## Your objective:
Restate the data below, keeping every line the same.

## Supplied material:
*** Block opens ***
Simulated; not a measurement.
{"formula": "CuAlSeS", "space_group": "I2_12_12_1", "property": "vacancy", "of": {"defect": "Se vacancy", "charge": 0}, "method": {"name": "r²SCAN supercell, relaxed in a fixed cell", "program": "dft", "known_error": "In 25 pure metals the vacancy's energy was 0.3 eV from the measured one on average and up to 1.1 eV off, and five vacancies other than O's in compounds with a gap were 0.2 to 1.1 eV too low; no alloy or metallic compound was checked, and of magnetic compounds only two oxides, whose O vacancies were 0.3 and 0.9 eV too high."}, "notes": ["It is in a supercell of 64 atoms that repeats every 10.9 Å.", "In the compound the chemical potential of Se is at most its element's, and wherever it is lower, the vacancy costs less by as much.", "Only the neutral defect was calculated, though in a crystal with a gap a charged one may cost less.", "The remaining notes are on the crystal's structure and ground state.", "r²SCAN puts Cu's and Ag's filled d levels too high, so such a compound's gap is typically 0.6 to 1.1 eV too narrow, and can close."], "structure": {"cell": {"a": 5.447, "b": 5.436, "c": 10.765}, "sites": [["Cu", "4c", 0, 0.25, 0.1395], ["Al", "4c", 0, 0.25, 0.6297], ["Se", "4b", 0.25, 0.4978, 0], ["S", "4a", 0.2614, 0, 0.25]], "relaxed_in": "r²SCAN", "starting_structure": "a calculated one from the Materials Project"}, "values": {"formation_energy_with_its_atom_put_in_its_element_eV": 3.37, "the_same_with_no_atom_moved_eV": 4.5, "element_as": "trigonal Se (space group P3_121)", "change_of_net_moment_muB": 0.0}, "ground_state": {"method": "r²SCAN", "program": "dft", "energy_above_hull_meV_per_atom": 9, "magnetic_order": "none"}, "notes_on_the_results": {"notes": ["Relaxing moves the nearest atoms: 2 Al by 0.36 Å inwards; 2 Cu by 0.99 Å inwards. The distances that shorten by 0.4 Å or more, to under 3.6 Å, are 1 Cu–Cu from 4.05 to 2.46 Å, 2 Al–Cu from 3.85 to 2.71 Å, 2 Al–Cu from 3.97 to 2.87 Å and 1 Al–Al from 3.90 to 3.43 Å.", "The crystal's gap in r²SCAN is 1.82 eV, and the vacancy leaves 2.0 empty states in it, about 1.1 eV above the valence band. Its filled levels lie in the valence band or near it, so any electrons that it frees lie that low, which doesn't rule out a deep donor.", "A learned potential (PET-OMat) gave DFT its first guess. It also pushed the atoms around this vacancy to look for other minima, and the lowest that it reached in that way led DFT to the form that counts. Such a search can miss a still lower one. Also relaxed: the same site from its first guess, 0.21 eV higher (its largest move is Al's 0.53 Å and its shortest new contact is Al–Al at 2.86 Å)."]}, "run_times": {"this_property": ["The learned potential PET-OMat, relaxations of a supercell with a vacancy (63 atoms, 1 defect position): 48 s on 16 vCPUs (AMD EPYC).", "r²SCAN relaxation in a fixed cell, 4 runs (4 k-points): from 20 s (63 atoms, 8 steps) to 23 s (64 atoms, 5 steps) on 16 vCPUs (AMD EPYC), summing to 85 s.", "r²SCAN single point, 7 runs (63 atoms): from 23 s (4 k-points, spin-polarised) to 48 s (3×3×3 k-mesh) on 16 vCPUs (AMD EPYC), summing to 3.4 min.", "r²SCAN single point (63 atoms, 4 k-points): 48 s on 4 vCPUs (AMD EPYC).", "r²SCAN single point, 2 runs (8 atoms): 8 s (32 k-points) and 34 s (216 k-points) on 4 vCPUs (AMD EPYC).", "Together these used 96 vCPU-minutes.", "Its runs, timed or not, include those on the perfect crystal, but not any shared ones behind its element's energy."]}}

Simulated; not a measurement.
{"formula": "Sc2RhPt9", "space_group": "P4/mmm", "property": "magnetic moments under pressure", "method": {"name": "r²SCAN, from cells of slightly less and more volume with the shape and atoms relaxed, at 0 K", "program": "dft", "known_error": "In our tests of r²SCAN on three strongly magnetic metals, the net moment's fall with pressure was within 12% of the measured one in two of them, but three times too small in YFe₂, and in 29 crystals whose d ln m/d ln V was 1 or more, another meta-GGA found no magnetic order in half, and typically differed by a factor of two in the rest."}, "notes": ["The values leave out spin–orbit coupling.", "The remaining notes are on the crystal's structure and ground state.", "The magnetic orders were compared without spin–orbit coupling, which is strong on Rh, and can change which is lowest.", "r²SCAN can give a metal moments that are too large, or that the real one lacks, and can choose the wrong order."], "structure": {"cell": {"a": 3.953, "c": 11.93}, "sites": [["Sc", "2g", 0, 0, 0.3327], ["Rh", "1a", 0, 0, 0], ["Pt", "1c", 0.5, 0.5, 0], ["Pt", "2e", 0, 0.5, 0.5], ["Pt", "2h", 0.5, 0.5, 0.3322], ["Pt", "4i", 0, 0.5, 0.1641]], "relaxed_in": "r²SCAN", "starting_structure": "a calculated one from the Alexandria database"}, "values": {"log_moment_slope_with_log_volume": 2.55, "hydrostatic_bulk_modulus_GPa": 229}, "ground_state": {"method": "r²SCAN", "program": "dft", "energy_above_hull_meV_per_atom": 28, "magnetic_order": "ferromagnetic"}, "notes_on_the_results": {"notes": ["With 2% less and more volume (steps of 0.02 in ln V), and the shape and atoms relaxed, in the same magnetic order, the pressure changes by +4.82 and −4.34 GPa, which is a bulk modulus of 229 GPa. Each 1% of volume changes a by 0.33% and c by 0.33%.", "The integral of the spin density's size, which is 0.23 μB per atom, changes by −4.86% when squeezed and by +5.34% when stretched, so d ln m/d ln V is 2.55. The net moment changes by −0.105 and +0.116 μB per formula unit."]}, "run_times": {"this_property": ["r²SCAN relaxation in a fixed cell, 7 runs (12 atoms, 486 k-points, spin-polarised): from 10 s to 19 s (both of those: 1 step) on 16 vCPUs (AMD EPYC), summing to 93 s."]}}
*** Block closes ***
## Written response:
Simulated; not a measurement.
{"formula": "CuAlSeS", "space_group": "I2_12_12_1", "property": "vacancy", "of": {"defect": "Se vacancy", "charge": 0}, "method": {"name": "r²SCAN supercell, relaxed in a fixed cell", "program": "dft", "known_error": "In 25 pure metals the vacancy's energy was 0.3 eV from the measured one on average and up to 1.1 eV off, and five vacancies other than O's in compounds with a gap were 0.2 to 1.1 eV too low; no alloy or metallic compound was checked, and of magnetic compounds only two oxides, whose O vacancies were 0.3 and 0.9 eV too high."}, "notes": ["It is in a supercell of 64 atoms that repeats every 10.9 Å.", "In the compound the chemical potential of Se is at most its element's, and wherever it is lower, the vacancy costs less by as much.", "Only the neutral defect was calculated, though in a crystal with a gap a charged one may cost less.", "The remaining notes are on the crystal's structure and ground state.", "r²SCAN puts Cu's and Ag's filled d levels too high, so such a compound's gap is typically 0.6 to 1.1 eV too narrow, and can close."], "structure": {"cell": {"a": 5.447, "b": 5.436, "c": 10.765}, "sites": [["Cu", "4c", 0, 0.25, 0.1395], ["Al", "4c", 0, 0.25, 0.6297], ["Se", "4b", 0.25, 0.4978, 0], ["S", "4a", 0.2614, 0, 0.25]], "relaxed_in": "r²SCAN", "starting_structure": "a calculated one from the Materials Project"}, "values": {"formation_energy_with_its_atom_put_in_its_element_eV": 3.37, "the_same_with_no_atom_moved_eV": 4.5, "element_as": "trigonal Se (space group P3_121)", "change_of_net_moment_muB": 0.0}, "ground_state": {"method": "r²SCAN", "program": "dft", "energy_above_hull_meV_per_atom": 9, "magnetic_order": "none"}, "notes_on_the_results": {"notes": ["Relaxing moves the nearest atoms: 2 Al by 0.36 Å inwards; 2 Cu by 0.99 Å inwards. The distances that shorten by 0.4 Å or more, to under 3.6 Å, are 1 Cu–Cu from 4.05 to 2.46 Å, 2 Al–Cu from 3.85 to 2.71 Å, 2 Al–Cu from 3.97 to 2.87 Å and 1 Al–Al from 3.90 to 3.43 Å.", "The crystal's gap in r²SCAN is 1.82 eV, and the vacancy leaves 2.0 empty states in it, about 1.1 eV above the valence band. Its filled levels lie in the valence band or near it, so any electrons that it frees lie that low, which doesn't rule out a deep donor.", "A learned potential (PET-OMat) gave DFT its first guess. It also pushed the atoms around this vacancy to look for other minima, and the lowest that it reached in that way led DFT to the form that counts. Such a search can miss a still lower one. Also relaxed: the same site from its first guess, 0.21 eV higher (its largest move is Al's 0.53 Å and its shortest new contact is Al–Al at 2.86 Å)."]}, "run_times": {"this_property": ["The learned potential PET-OMat, relaxations of a supercell with a vacancy (63 atoms, 1 defect position): 48 s on 16 vCPUs (AMD EPYC).", "r²SCAN relaxation in a fixed cell, 4 runs (4 k-points): from 20 s (63 atoms, 8 steps) to 23 s (64 atoms, 5 steps) on 16 vCPUs (AMD EPYC), summing to 85 s.", "r²SCAN single point, 7 runs (63 atoms): from 23 s (4 k-points, spin-polarised) to 48 s (3×3×3 k-mesh) on 16 vCPUs (AMD EPYC), summing to 3.4 min.", "r²SCAN single point (63 atoms, 4 k-points): 48 s on 4 vCPUs (AMD EPYC).", "r²SCAN single point, 2 runs (8 atoms): 8 s (32 k-points) and 34 s (216 k-points) on 4 vCPUs (AMD EPYC).", "Together these used 96 vCPU-minutes.", "Its runs, timed or not, include those on the perfect crystal, but not any shared ones behind its element's energy."]}}

Simulated; not a measurement.
{"formula": "Sc2RhPt9", "space_group": "P4/mmm", "property": "magnetic moments under pressure", "method": {"name": "r²SCAN, from cells of slightly less and more volume with the shape and atoms relaxed, at 0 K", "program": "dft", "known_error": "In our tests of r²SCAN on three strongly magnetic metals, the net moment's fall with pressure was within 12% of the measured one in two of them, but three times too small in YFe₂, and in 29 crystals whose d ln m/d ln V was 1 or more, another meta-GGA found no magnetic order in half, and typically differed by a factor of two in the rest."}, "notes": ["The values leave out spin–orbit coupling.", "The remaining notes are on the crystal's structure and ground state.", "The magnetic orders were compared without spin–orbit coupling, which is strong on Rh, and can change which is lowest.", "r²SCAN can give a metal moments that are too large, or that the real one lacks, and can choose the wrong order."], "structure": {"cell": {"a": 3.953, "c": 11.93}, "sites": [["Sc", "2g", 0, 0, 0.3327], ["Rh", "1a", 0, 0, 0], ["Pt", "1c", 0.5, 0.5, 0], ["Pt", "2e", 0, 0.5, 0.5], ["Pt", "2h", 0.5, 0.5, 0.3322], ["Pt", "4i", 0, 0.5, 0.1641]], "relaxed_in": "r²SCAN", "starting_structure": "a calculated one from the Alexandria database"}, "values": {"log_moment_slope_with_log_volume": 2.55, "hydrostatic_bulk_modulus_GPa": 229}, "ground_state": {"method": "r²SCAN", "program": "dft", "energy_above_hull_meV_per_atom": 28, "magnetic_order": "ferromagnetic"}, "notes_on_the_results": {"notes": ["With 2% less and more volume (steps of 0.02 in ln V), and the shape and atoms relaxed, in the same magnetic order, the pressure changes by +4.82 and −4.34 GPa, which is a bulk modulus of 229 GPa. Each 1% of volume changes a by 0.33% and c by 0.33%.", "The integral of the spin density's size, which is 0.23 μB per atom, changes by −4.86% when squeezed and by +5.34% when stretched, so d ln m/d ln V is 2.55. The net moment changes by −0.105 and +0.116 μB per formula unit."]}, "run_times": {"this_property": ["r²SCAN relaxation in a fixed cell, 7 runs (12 atoms, 486 k-points, spin-polarised): from 10 s to 19 s (both of those: 1 step) on 16 vCPUs (AMD EPYC), summing to 93 s."]}}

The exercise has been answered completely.